The pardessus de viole is the smallest of the viol family. Its size is similar to the violin's, and its range is correspondingly similar.[1] The strings are made of gut (like on any bowed string instrument until the 1970s) and the top string was tuned to g'',[2] a fourth higher than the top string of the treble viol. Like the treble viol, the pardessus de viole was almost never used to play accompaniment chords, but was always a melody instrument.[2] When played, it is played upright on the lap with a bow.[2]

Unlike the treble viol and other viol instruments, the pardessus usually has only five strings. The five string pardessus is tuned in fifths and fourths (g, d', a', d'', g''), while six stringed pardessus are tuned like other viols in fourths with a third (g, c', e', a', d'', g'' or g, c', f', a', d'', g''). Like on the treble viol, players disagreed on whether the pardessus should be fingered with diatonic fingering (like on a violin) or chromatic fingering (like other viols, violoncelli and bass violins).

History

The pardessus de viole was invented around the year 1700. Violins had begun emerging in Italy, and the pardessus was developed to allow people accustomed to viols to play violin music.[1] With a sound more reminiscent of the viol to audiences unaccustomed to the sound of the violin, musicologist Annette Otterstedt has characterized the pardessus as a hybrid between viols and violins.[1]

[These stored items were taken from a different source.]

Simulation summary

TASK gives MgZn3Se2Te2 (space group Pmm2) a calculated smallest valence-to-conduction band gap at the same k-point of 2.693 eV.

HSE06 predicts that CeNF (space group #166) (+5.4% shear strain between [1-100] and [0001]) has a calculated smallest valence-to-conduction band gap at the same k-point of 2.251 eV, a strain energy of 9.545 meV per atom and a shear stress of 3.967 GPa.

PBEsol gives Cd<sub>3</sub>STe<sub>2</sub> (space group #44) a calculated smallest valence-to-conduction band gap at the same k-point of 0.478 eV.

HSE06 predicts that SrMg3PbN4 (space group Cm) has a calculated smallest valence-to-conduction band gap at the same k-point of 1.360 eV.

HSE06 gives Ga<sub>2</sub>AlAs<sub>3</sub> (space group #21) a calculated smallest valence-to-conduction band gap at the same k-point of 1.779 eV.

HSE06 gives yttrium oxytelluride (Y<sub>2</sub>O<sub>2</sub>Te) (space group #139) (+2% biaxial strain in the (110) plane, other dimensions held) a calculated smallest valence-to-conduction band gap at the same k-point of 2.894 eV and a directional harmonic mean hole mass ⟨1/m<sub>h</sub>*⟩⁻¹ of 0.422 m0.

DD-r²SCANH gives C<sub>5</sub>FeO<sub>5</sub> (space group #15) a calculated smallest valence-to-conduction band gap at the same k-point of 6.870 eV.

mBEEF gives C10H8N2O2Te (space group P-1) a calculated smallest valence-to-conduction band gap at the same k-point of 2.015 eV.

r²SCAN+D3(BJ) predicts that Al<sub>8</sub>PAs<sub>5</sub>Sb<sub>2</sub> (space group #160) has a calculated smallest valence-to-conduction band gap at the same k-point of 1.149 eV.

HSE06 predicts that Mg<sub>2</sub>Cd<sub>2</sub>ZnS<sub>5</sub> (space group #160) (on the lattice of Mg2Cd2ZnSe5) has a calculated smallest valence-to-conduction band gap at the same k-point of 2.071 eV.

PBEsol predicts that Mg<sub>2</sub>ZnS<sub>2</sub>Se (space group #36) has a calculated smallest valence-to-conduction band gap at the same k-point of 2.640 eV.

HSE06 gives BaAg<sub>2</sub>O<sub>2</sub> (space group #141) a calculated smallest valence-to-conduction band gap at the same k-point of 3.083 eV.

Simulation summary

[hybrid DFT (HSE06)] MoW2H3 (Cmcm, orthorhombic): bulk modulus = 315 GPa
[optB88-vdW] HfMoS4 (Pm, monoclinic) (remark: without LO-TO splitting): highest phonon wavenumber at q = 0 (without LO–TO splitting) = 381 1/cm
[r2SCAN+D3(BJ)-ATM] Ba3Be3AsP2H3 (R3, rhombohedral): mean atomic volume = 17.5 A^3/atom
[BEEF-vdW] PbZnSe2 (Cm, monoclinic): theoretical band gap E_g = 1.03 eV
[MACE-MPA-0 (machine-learned potential)] PtPb2 (Fm-3m, cubic): bulk modulus = 58 GPa
[DFT (r2SCAN)] MgAg2GeS4 (I-42m, tetragonal): min. optical phonon freq. at Γ (imag. as negative) = 49.64 1/cm
[MACE-MPA-0 (machine-learned potential)] pyrite-type MgO2, uniaxial strain ∥ [001]: +3% (remark: without LO-TO splitting): highest phonon wavenumber at q = 0 (without LO–TO splitting) = 758 1/cm
[PET-OMAD-S (machine-learned potential)] NaCaTeI (R3m): single-crystal elastic constant C44 = 8.95 GPa, Poisson's ratio ν_H in the Hill approximation = 0.273, isotropic aggregate V_P = 2.837 km/s, transverse elastic wave velocity in the polycrystal = 1.585 km/s, Debye characteristic temperature from elastic data = 163.9 K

KGdSiS₄ in P2₁ by HSE06 -> calculated Eg 3.8 eV
lead orthoarsenate in P2₁/c by HSE06 -> calculated Eg 4.7 eV
Y₄ZrSb₅ in I4/mmm by r²SCAN+rVV10 -> calculated Eg 0.0 eV
lead(II) titanate in P2₁/c by r2SCAN -> calculated Eg 2.6 eV
thulium orthovanadate in I4₁/amd by HSE06 (remark: 4f levels left out) -> calculated Eg 4.5 eV; vs experiment: band gap = 3.7 eV (optical measurement)
Ba₂ScZrO₆ in Fm3̄m by HSE06 -> calculated Eg 0.0 eV
LiYNpS₄ in Imma by HSE06 -> calculated Eg 2.6 eV
Ba2In2O5 in C2/c by HSE06 -> calculated Eg 2.1 eV; vs experiment: Ba2In2O5 (Ima2): optical gap = 2.94 eV (at an unstated temperature, by diffuse reflectance spectroscopy, on a polycrystal)
ThSnS in P4/nmm by r2SCAN -> calculated Eg 0.0 eV
SrCaZn in P4/nmm by r2SCAN -> calculated Eg 0.0 eV
tungstia in P2₁/c by GW (G0W0@r²SCAN) -> calculated Eg 3.3 eV; vs experiment: WO3 (phase not stated): band gap = 2.7 eV (indirect, approximate)
NaFeSe2 in C2/c by HSE06 -> calculated Eg 2.1 eV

Computed values

clean (001)-oriented slab of monoclinic HfO2, etch step *OH + *OH → *O + H2O(g) (H2O forming from OH and a neighbouring OH; once the site has reacted with 2 HBr), 1.06 nm² cell / rev-vdW-DF2//r2SCAN+rVV10 (remark: not checked against measurements; the product is barely a minimum; the surface is metastable, as it has a lower form) / E_des(product) 0.39 eV
α-aluminum(III) oxide [R-3c, no. 167], Ni in an interstitial position (Ni_i), charge 0 / r²SCAN (remark: such values missed their lab check) / initial-state O 1s core-level binding-energy shift relative to the perfect crystal (single atom 1.8 Å from the defect center, lower value of the 2 inequivalent sites at that distance) 0.00 eV / initial-state ΔEB(O 1s) w.r.t. perfect crystal (one atom at r = 1.8 Å from defect center, higher-valued of 2 site types at this r) 0.41 eV / ΔEB(O 1s) relative to the perfect crystal (initial state, mean of 2 atoms 2.2 Å from the defect centre) 0.09 eV / initial-state shift in O 1s core-electron binding energy (ΔCEBE) from its perfect-crystal value, for a single atom 2.6 Å from the defect center 0.07 eV / initial-state O 1s core-level binding-energy shift relative to the perfect crystal (single atom 2.7 Å from the defect center, lower value of the 2 inequivalent sites at that distance) -0.03 eV / initial-state ΔEB(O 1s) w.r.t. perfect crystal (one atom at r = 2.7 Å from defect center, higher-valued of 2 site types at this r) 0.07 eV
YMgGa [P-62m, no. 189], r2SCAN structure / r²SCAN / Sharvin conductance per unit area through the (0001) plane 0.102 ×10¹⁵ S/m² / Sharvin conductance per unit area through the (10-10) plane 0.0492 ×10¹⁵ S/m² / Sharvin conductance per unit area through the (11-20) plane 0.0481 ×10¹⁵ S/m² / Sharvin conductance per unit area through the (10-11) plane 0.0900 ×10¹⁵ S/m²
AlH(CH3)2Cl* + Rh(PF3)2* -> Al(CH3)2Cl* + RhH(PF3)2* on Al/Rh-terminated RhAl (110) / r2SCAN+rVV10//rev-vdW-DF2 (remark: the same calculation in rev-vdW-DF2 missed its lab check; a bond is so stretched that an adsorbate may be little more than its pieces; the barrier may be far too high, as the path may not begin at the reactant's lowest pose; only an estimate, as no saddle converged) / ETS − EIS, with the reactants adsorbed separately as the initial state 1.42 eV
Ge3Si3C4 [Imm2] by PBEsol → DOS near EF (about ±0.2 eV) 0.138 states/eV per atom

DFT results

trigonal InSiTe3 [P-31m, No. 162]
functional: HSE
calculated bandgap energy: 0.8 eV

tetragonal CoGdC [P42/mmc, No. 131]
functional: r²SCAN
net magnetic moment μ: 0.0 Bohr magnetons per atom

tetragonal AlAgGeTe4 [I-4, No. 82]
functional: r²SCAN
volume per atom: 32 Å^3/atom

LiV3O3F7 [P1]
functional: r2SCAN+U
volume per atom: 12 Å^3/atom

Calculated properties

PBEsol gives Mg4Si3GeN8 (space group P1) a static relative permittivity of 8.9.
r2SCAN gives GaInZn₄O₇ (space group P6₃/mmc) (+3% [1-100] uniaxial strain) a static relative permittivity of 10.4.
formula, symmetry, system, functional, remark, result
amorphous SiO2 with 4.1 OH per nm², -, "reaction O-H* + HfCpCl3 → O-HfCl3* + CpH (HfCpCl3 = trichloro(cyclopentadienyl)hafnium) at a full inhibitor layer of bis(dimethylamino)dimethylsilane (bound by SiMe2(NMe2)2 + H* → SiC4H12N* + C2H7N; 2.1 per nm²), 1.45 nm² cell", optB88-vdW//r2SCAN+rVV10, not checked against measurements; one patch of a glass that a learned potential made; the separated products may be too high; the slab has a lower form, ΔE_rxn (separated reactants → separated products) 0.37 eV
HfZrO4, Pc, "Si on Hf's site, polar orthorhombic phase, Hf and Zr in alternate (001) planes, charge -1, spin 1/2, about C1 symmetry, nucleus: Zr with 7 O at 2.09 to 2.29 Å, 3.34 Å from the atom with the most spin", PBEsol on HSE06 geometries, the isotropic part is numerically unsure by about 3 MHz; the isotropic part lacks core polarization, a_iso(⁹¹Zr) -8.22 MHz
"β-Si3N4(0001) (NH2: 6.0 nm⁻², NH: 6.0 nm⁻²)", -, "band of the Si-N stretch of NH2 bonded to Si (mixed with the motion of the slab's own bonds; one mode per cell) at the reacting site after the step N-H* + SiMe3(NMe2) → N-SiMe2(NMe2)* + CH4, A_cell = 1.5 nm²", rev-vdW-DF2, such values missed their lab check in r2SCAN+rVV10; the product may have lower forms, wave number (harmonic) 833 cm-1
gaseous AlPhCl2, -, name: dichloro(phenyl)aluminium, B2GP-PLYP-D3(BJ)//ωB97X-D3(BJ), not checked against measurements, IE_v 9.52 eV; adiabatic ionisation potential (AIP) 9.21 eV; adiabatic electron affinity Eea 0.92 eV; VDE of the anion 2.03 eV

The pardessus was often played by women, as the method of holding the pardessus in one's lap was considered more lady-like than holding a violin on the shoulder.[2] The pardessus was most popular in French-speaking countries,[3] but by 1770 it was starting to disappear from the landscape as viols generally were being eclipsed by the louder stringed instruments of the violin family.[1]

References

  1. Otterstedt, Annette (2002). The Viol: History of an Instrument. Basel: Barenreiter-Verlag. pp. 146–8. ISBN 3-7618-1152-7.
  2. Green, Robert (1982). J.M. Thomson (ed.). "The pardessus de viole and its literature". Early Music. Early Music America. 10 (3): 301–307. doi:10.1093/earlyj/10.3.301. ISSN 0306-1078.
  3. Sutcliffe, Richard (28 January 2007). "About the Pardessus de Viole". Retrieved 16 December 2012.